#### [AIM OF THE EXERCISE]
Return all of the data exactly as given.

_ _ _

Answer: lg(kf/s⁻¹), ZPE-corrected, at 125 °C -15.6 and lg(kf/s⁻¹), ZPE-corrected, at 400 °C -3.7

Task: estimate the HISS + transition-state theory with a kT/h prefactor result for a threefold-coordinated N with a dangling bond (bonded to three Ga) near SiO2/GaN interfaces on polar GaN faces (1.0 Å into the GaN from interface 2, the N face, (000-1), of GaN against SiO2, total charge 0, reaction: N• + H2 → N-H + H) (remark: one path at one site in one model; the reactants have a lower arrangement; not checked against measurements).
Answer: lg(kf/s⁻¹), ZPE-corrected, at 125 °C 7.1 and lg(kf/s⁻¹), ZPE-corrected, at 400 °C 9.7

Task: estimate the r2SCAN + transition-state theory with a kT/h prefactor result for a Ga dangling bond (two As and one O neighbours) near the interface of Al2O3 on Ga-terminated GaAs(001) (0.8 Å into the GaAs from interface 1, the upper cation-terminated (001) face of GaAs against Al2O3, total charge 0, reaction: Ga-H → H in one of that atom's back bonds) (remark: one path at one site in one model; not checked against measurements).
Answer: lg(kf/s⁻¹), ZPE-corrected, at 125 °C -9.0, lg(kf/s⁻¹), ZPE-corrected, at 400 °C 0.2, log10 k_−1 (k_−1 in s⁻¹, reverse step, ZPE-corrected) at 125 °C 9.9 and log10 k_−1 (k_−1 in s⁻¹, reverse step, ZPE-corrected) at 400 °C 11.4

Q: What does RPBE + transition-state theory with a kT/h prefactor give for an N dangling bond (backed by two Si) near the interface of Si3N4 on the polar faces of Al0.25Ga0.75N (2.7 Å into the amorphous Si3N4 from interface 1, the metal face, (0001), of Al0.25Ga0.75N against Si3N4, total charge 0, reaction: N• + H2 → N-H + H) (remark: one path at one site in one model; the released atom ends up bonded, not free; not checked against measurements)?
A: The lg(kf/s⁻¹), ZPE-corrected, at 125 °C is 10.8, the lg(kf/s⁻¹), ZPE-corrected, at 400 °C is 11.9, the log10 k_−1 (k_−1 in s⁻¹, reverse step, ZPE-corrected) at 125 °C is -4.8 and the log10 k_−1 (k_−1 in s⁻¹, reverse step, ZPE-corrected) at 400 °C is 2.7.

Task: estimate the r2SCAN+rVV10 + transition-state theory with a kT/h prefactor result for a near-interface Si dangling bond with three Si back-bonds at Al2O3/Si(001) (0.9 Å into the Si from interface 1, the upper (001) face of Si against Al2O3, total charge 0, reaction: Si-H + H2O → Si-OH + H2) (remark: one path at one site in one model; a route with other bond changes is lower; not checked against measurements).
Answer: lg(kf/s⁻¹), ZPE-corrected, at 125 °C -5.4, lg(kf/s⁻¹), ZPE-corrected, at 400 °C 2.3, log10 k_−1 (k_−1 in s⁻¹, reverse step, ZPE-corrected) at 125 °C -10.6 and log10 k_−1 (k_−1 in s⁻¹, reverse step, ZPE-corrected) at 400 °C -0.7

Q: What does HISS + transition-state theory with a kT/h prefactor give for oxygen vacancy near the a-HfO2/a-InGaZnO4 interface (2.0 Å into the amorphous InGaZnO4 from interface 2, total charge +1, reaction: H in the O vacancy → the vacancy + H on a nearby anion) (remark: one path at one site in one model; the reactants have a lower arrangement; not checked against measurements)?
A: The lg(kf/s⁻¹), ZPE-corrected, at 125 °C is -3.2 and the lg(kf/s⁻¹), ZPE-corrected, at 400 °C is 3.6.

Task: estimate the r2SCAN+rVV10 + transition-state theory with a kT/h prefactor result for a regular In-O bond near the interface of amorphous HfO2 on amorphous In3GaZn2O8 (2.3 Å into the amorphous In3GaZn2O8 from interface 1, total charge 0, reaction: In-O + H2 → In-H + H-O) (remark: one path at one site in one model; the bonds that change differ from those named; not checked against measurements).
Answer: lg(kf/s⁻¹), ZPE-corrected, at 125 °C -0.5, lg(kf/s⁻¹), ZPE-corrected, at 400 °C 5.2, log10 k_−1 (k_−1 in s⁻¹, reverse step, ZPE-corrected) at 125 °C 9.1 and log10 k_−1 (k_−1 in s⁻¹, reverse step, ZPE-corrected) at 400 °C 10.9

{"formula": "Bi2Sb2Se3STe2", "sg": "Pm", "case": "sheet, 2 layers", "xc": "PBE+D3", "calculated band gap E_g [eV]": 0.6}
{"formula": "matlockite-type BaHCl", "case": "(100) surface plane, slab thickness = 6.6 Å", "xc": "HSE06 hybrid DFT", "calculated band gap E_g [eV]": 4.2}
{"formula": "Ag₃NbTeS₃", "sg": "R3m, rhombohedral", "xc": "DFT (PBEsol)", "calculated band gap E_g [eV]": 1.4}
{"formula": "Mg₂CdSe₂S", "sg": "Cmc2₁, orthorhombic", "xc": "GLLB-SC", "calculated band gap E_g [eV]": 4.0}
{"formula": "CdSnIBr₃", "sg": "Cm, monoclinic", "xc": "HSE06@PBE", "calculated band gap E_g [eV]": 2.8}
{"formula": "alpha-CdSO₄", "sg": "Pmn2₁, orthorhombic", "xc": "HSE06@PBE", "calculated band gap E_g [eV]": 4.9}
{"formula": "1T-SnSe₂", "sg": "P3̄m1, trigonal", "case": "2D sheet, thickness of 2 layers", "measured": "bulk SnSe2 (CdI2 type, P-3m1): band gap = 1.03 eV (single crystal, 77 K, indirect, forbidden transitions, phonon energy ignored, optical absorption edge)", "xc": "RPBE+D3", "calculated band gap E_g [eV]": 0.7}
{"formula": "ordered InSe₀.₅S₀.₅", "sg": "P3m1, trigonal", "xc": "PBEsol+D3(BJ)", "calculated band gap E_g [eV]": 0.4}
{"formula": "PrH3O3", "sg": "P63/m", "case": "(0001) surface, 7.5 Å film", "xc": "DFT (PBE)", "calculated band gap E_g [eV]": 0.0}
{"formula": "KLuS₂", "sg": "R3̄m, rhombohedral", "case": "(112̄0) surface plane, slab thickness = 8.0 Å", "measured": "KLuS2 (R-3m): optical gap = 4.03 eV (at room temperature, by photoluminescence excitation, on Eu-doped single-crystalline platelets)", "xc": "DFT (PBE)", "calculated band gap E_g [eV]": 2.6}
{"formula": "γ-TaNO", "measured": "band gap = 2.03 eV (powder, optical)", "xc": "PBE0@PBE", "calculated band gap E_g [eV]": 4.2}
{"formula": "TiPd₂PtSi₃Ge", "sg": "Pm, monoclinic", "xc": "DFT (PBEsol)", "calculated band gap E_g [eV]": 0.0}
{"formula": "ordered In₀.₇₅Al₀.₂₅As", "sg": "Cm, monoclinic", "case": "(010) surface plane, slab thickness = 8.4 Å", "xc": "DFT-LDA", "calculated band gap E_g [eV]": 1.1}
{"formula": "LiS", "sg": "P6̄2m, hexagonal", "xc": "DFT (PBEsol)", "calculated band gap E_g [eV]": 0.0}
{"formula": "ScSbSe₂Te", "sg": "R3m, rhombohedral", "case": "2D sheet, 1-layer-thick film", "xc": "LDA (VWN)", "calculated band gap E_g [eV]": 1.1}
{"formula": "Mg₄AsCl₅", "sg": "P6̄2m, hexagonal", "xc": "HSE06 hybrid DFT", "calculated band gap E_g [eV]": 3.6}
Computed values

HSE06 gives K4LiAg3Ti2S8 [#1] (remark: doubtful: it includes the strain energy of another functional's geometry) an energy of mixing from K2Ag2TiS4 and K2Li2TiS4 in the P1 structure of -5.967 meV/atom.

_ _ _

#### [OUTPUT FOR THIS TASK]
Answer: lg(kf/s⁻¹), ZPE-corrected, at 125 °C -15.6 and lg(kf/s⁻¹), ZPE-corrected, at 400 °C -3.7

Task: estimate the HISS + transition-state theory with a kT/h prefactor result for a threefold-coordinated N with a dangling bond (bonded to three Ga) near SiO2/GaN interfaces on polar GaN faces (1.0 Å into the GaN from interface 2, the N face, (000-1), of GaN against SiO2, total charge 0, reaction: N• + H2 → N-H + H) (remark: one path at one site in one model; the reactants have a lower arrangement; not checked against measurements).
Answer: lg(kf/s⁻¹), ZPE-corrected, at 125 °C 7.1 and lg(kf/s⁻¹), ZPE-corrected, at 400 °C 9.7

Task: estimate the r2SCAN + transition-state theory with a kT/h prefactor result for a Ga dangling bond (two As and one O neighbours) near the interface of Al2O3 on Ga-terminated GaAs(001) (0.8 Å into the GaAs from interface 1, the upper cation-terminated (001) face of GaAs against Al2O3, total charge 0, reaction: Ga-H → H in one of that atom's back bonds) (remark: one path at one site in one model; not checked against measurements).
Answer: lg(kf/s⁻¹), ZPE-corrected, at 125 °C -9.0, lg(kf/s⁻¹), ZPE-corrected, at 400 °C 0.2, log10 k_−1 (k_−1 in s⁻¹, reverse step, ZPE-corrected) at 125 °C 9.9 and log10 k_−1 (k_−1 in s⁻¹, reverse step, ZPE-corrected) at 400 °C 11.4

Q: What does RPBE + transition-state theory with a kT/h prefactor give for an N dangling bond (backed by two Si) near the interface of Si3N4 on the polar faces of Al0.25Ga0.75N (2.7 Å into the amorphous Si3N4 from interface 1, the metal face, (0001), of Al0.25Ga0.75N against Si3N4, total charge 0, reaction: N• + H2 → N-H + H) (remark: one path at one site in one model; the released atom ends up bonded, not free; not checked against measurements)?
A: The lg(kf/s⁻¹), ZPE-corrected, at 125 °C is 10.8, the lg(kf/s⁻¹), ZPE-corrected, at 400 °C is 11.9, the log10 k_−1 (k_−1 in s⁻¹, reverse step, ZPE-corrected) at 125 °C is -4.8 and the log10 k_−1 (k_−1 in s⁻¹, reverse step, ZPE-corrected) at 400 °C is 2.7.

Task: estimate the r2SCAN+rVV10 + transition-state theory with a kT/h prefactor result for a near-interface Si dangling bond with three Si back-bonds at Al2O3/Si(001) (0.9 Å into the Si from interface 1, the upper (001) face of Si against Al2O3, total charge 0, reaction: Si-H + H2O → Si-OH + H2) (remark: one path at one site in one model; a route with other bond changes is lower; not checked against measurements).
Answer: lg(kf/s⁻¹), ZPE-corrected, at 125 °C -5.4, lg(kf/s⁻¹), ZPE-corrected, at 400 °C 2.3, log10 k_−1 (k_−1 in s⁻¹, reverse step, ZPE-corrected) at 125 °C -10.6 and log10 k_−1 (k_−1 in s⁻¹, reverse step, ZPE-corrected) at 400 °C -0.7

Q: What does HISS + transition-state theory with a kT/h prefactor give for oxygen vacancy near the a-HfO2/a-InGaZnO4 interface (2.0 Å into the amorphous InGaZnO4 from interface 2, total charge +1, reaction: H in the O vacancy → the vacancy + H on a nearby anion) (remark: one path at one site in one model; the reactants have a lower arrangement; not checked against measurements)?
A: The lg(kf/s⁻¹), ZPE-corrected, at 125 °C is -3.2 and the lg(kf/s⁻¹), ZPE-corrected, at 400 °C is 3.6.

Task: estimate the r2SCAN+rVV10 + transition-state theory with a kT/h prefactor result for a regular In-O bond near the interface of amorphous HfO2 on amorphous In3GaZn2O8 (2.3 Å into the amorphous In3GaZn2O8 from interface 1, total charge 0, reaction: In-O + H2 → In-H + H-O) (remark: one path at one site in one model; the bonds that change differ from those named; not checked against measurements).
Answer: lg(kf/s⁻¹), ZPE-corrected, at 125 °C -0.5, lg(kf/s⁻¹), ZPE-corrected, at 400 °C 5.2, log10 k_−1 (k_−1 in s⁻¹, reverse step, ZPE-corrected) at 125 °C 9.1 and log10 k_−1 (k_−1 in s⁻¹, reverse step, ZPE-corrected) at 400 °C 10.9

{"formula": "Bi2Sb2Se3STe2", "sg": "Pm", "case": "sheet, 2 layers", "xc": "PBE+D3", "calculated band gap E_g [eV]": 0.6}
{"formula": "matlockite-type BaHCl", "case": "(100) surface plane, slab thickness = 6.6 Å", "xc": "HSE06 hybrid DFT", "calculated band gap E_g [eV]": 4.2}
{"formula": "Ag₃NbTeS₃", "sg": "R3m, rhombohedral", "xc": "DFT (PBEsol)", "calculated band gap E_g [eV]": 1.4}
{"formula": "Mg₂CdSe₂S", "sg": "Cmc2₁, orthorhombic", "xc": "GLLB-SC", "calculated band gap E_g [eV]": 4.0}
{"formula": "CdSnIBr₃", "sg": "Cm, monoclinic", "xc": "HSE06@PBE", "calculated band gap E_g [eV]": 2.8}
{"formula": "alpha-CdSO₄", "sg": "Pmn2₁, orthorhombic", "xc": "HSE06@PBE", "calculated band gap E_g [eV]": 4.9}
{"formula": "1T-SnSe₂", "sg": "P3̄m1, trigonal", "case": "2D sheet, thickness of 2 layers", "measured": "bulk SnSe2 (CdI2 type, P-3m1): band gap = 1.03 eV (single crystal, 77 K, indirect, forbidden transitions, phonon energy ignored, optical absorption edge)", "xc": "RPBE+D3", "calculated band gap E_g [eV]": 0.7}
{"formula": "ordered InSe₀.₅S₀.₅", "sg": "P3m1, trigonal", "xc": "PBEsol+D3(BJ)", "calculated band gap E_g [eV]": 0.4}
{"formula": "PrH3O3", "sg": "P63/m", "case": "(0001) surface, 7.5 Å film", "xc": "DFT (PBE)", "calculated band gap E_g [eV]": 0.0}
{"formula": "KLuS₂", "sg": "R3̄m, rhombohedral", "case": "(112̄0) surface plane, slab thickness = 8.0 Å", "measured": "KLuS2 (R-3m): optical gap = 4.03 eV (at room temperature, by photoluminescence excitation, on Eu-doped single-crystalline platelets)", "xc": "DFT (PBE)", "calculated band gap E_g [eV]": 2.6}
{"formula": "γ-TaNO", "measured": "band gap = 2.03 eV (powder, optical)", "xc": "PBE0@PBE", "calculated band gap E_g [eV]": 4.2}
{"formula": "TiPd₂PtSi₃Ge", "sg": "Pm, monoclinic", "xc": "DFT (PBEsol)", "calculated band gap E_g [eV]": 0.0}
{"formula": "ordered In₀.₇₅Al₀.₂₅As", "sg": "Cm, monoclinic", "case": "(010) surface plane, slab thickness = 8.4 Å", "xc": "DFT-LDA", "calculated band gap E_g [eV]": 1.1}
{"formula": "LiS", "sg": "P6̄2m, hexagonal", "xc": "DFT (PBEsol)", "calculated band gap E_g [eV]": 0.0}
{"formula": "ScSbSe₂Te", "sg": "R3m, rhombohedral", "case": "2D sheet, 1-layer-thick film", "xc": "LDA (VWN)", "calculated band gap E_g [eV]": 1.1}
{"formula": "Mg₄AsCl₅", "sg": "P6̄2m, hexagonal", "xc": "HSE06 hybrid DFT", "calculated band gap E_g [eV]": 3.6}
Computed values

HSE06 gives K4LiAg3Ti2S8 [#1] (remark: doubtful: it includes the strain energy of another functional's geometry) an energy of mixing from K2Ag2TiS4 and K2Li2TiS4 in the P1 structure of -5.967 meV/atom.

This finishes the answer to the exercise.